In a recent survey by Raddon Financial Group, businesses that were asked which factors they would weigh if they were to consider switching financial institutions cited pricing, service and convenience as the top three.
In pricing, more than 84% of respondents said competitive fees on business products and services were the chief factor. More than 14% of small businesses surveyed said they had switched financial providers in the last two years because of subpar service and issues with fees.
Clearly, these businesspeople feel strongly about bank fees. Here are ways banks can avoid losing these people's business.
Offer "free business checking." Business checking is not subject to the truth-in-savings restrictions on the use of the term "free," so banks can still set a monthly limits on the number of items before a usage fee is imposed, even under the "free business checking" structure.
The number of free items offered varies widely — from as low as 200 to 500 a month. Assess your business checking account customer activity to determine the appropriate maximum.
Offer product bundling or package accounts. Raddon found that 14% of small businesses overall use a business services package account, but this increases to 31% for businesses with sales of $2 million to $10 million.
Small businesses have made cost cutting a high priority with the economy struggling, and banks looking to retain them should offer them better deals depending on the relationship it has with the bank.
Allow small businesses to pay for business services through personal account balances. Over a fifth (22%) of small businesses said that the fact that they had personal accounts at an institution was the reason they selected it for their business banking. Moreover, a majority of small businesses Raddon surveyed (51%) said they had the same primary financial institution for business and personal financial relationships.
Bundle remote deposit capture into the pricing of business services. Many banks charge business customers for the equipment, such as scanners. Instead, bundle it into the pricing for the relationship to become more price-competitive.
For the business customer, it will be more costly to leave or switch banks, because they will most likely be required to pay for the remote deposit capture equipment at their next financial institution.
Channel price, especially for small businesses. Allow business customers to offset their account costs through the use of multiple delivery channels.
It is important to remember that small-business customers behave much more like a high-end consumer relationship, albeit with more transactional activity.
For instance, six in 10 small businesses use online banking, and almost five in 10 use online bill pay. Mobile banking is also a growing channel for businesses. If delivery channel pricing is appropriate for the consumer market, then it is also appropriate for the small-business market.

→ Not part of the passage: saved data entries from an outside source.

Measurements on unstrained SnO2 (P42/mnm) find a highest zone-centre phonon of 781 cm⁻¹ (Raman).
Q: What does GGA-PBEsol give for SnO<sub>2</sub> (space group Pbca, orthorhombic) (+1.5% biaxial strain in (001), no Poisson relaxation) (remark: without LO-TO splitting)?
A: The ω<sub>max</sub>(Γ) is 673 cm⁻¹.

Task: estimate the PET-OMat-S (machine-learned potential) result for CrCoGe (space group P6<sub>3</sub>/mmc, hexagonal) (remark: without LO-TO splitting).
Answer: ω<sub>max</sub>(Γ) 289 cm⁻¹

Q: What does GGA-PBEsol give for Cu4S3O (space group I-42m) (at 2.5 GPa) (remark: without LO-TO splitting)?
A: The ω<sub>max</sub>(Γ) is 416 cm⁻¹.

Q: What does HSE give for LaAu<sub>2</sub>Ga<sub>2</sub> (space group I4/mmm, tetragonal) (remark: without LO-TO splitting)?
A: The ω<sub>max</sub>(Γ) is 218 cm⁻¹.

Task: estimate the GGA-PBEsol result for Zn<sub>3</sub>Se<sub>2</sub>Te (space group Imm2, orthorhombic) (remark: without LO-TO splitting).
Answer: ω<sub>max</sub>(Γ) 219 cm⁻¹

Task: estimate the GGA-PBEsol result for BaSrSn<sub>2</sub>N<sub>4</sub> (space group I-4, tetragonal) (remark: without LO-TO splitting).
Answer: ω<sub>max</sub>(Γ) 654 cm⁻¹

Task: estimate the GFN1-xTB (tight binding) result for In<sub>4</sub>AlP<sub>4</sub>Sb (space group R3m, rhombohedral) (remark: without LO-TO splitting).
Answer: ω<sub>max</sub>(Γ) 372 cm⁻¹

As measured, C (diamond, Fd-3m) has a highest zone-centre phonon of 1331 cm⁻¹ (Raman).
Q: What does GFN1-xTB (tight binding) give for rhombohedral graphite (C) (space group R-3m) (remark: doubtful: the k-mesh, or the interpolation on it, may be too coarse; without LO-TO splitting)?
A: The ω<sub>max</sub>(Γ) is 1503 cm⁻¹.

Offer referral bonuses. Raddon's research indicates that 38% of small businesses learned of their primary financial institution from another small-business owner.
Roughly 20-25% of banks' small-business customers change institutions every two to three years, so it behooves banks to encourage referrals and to offer referral rewards. In some cases, technology is holding financial institutions back from offering some or all of these strategies. Having a strong core foundation can make implementing them easy.
During these difficult economic times, banks across the United States have the opportunity to look at their underlying foundation and decide how prepared they are to thrive once the economy turns around. Now is the time to determine if your core platform is capable of meeting your goals in this new world we live in.
In addition to these suggested strategies, it is critical to remember that small businesses have been especially hard hit in this economy by the across-the-board changes that larger banks have instituted to minimize their own risk, especially in regard to credit. Many healthy small businesses have had their credit lines cut even though there is no real change in risk for that business.
At the same time, however, banks do not need to focus solely on credit. A high percentage of small businesses will never borrow money, choosing instead to self-fund, so banks would be wise to make sure pricing and product structures are not tied only to credit.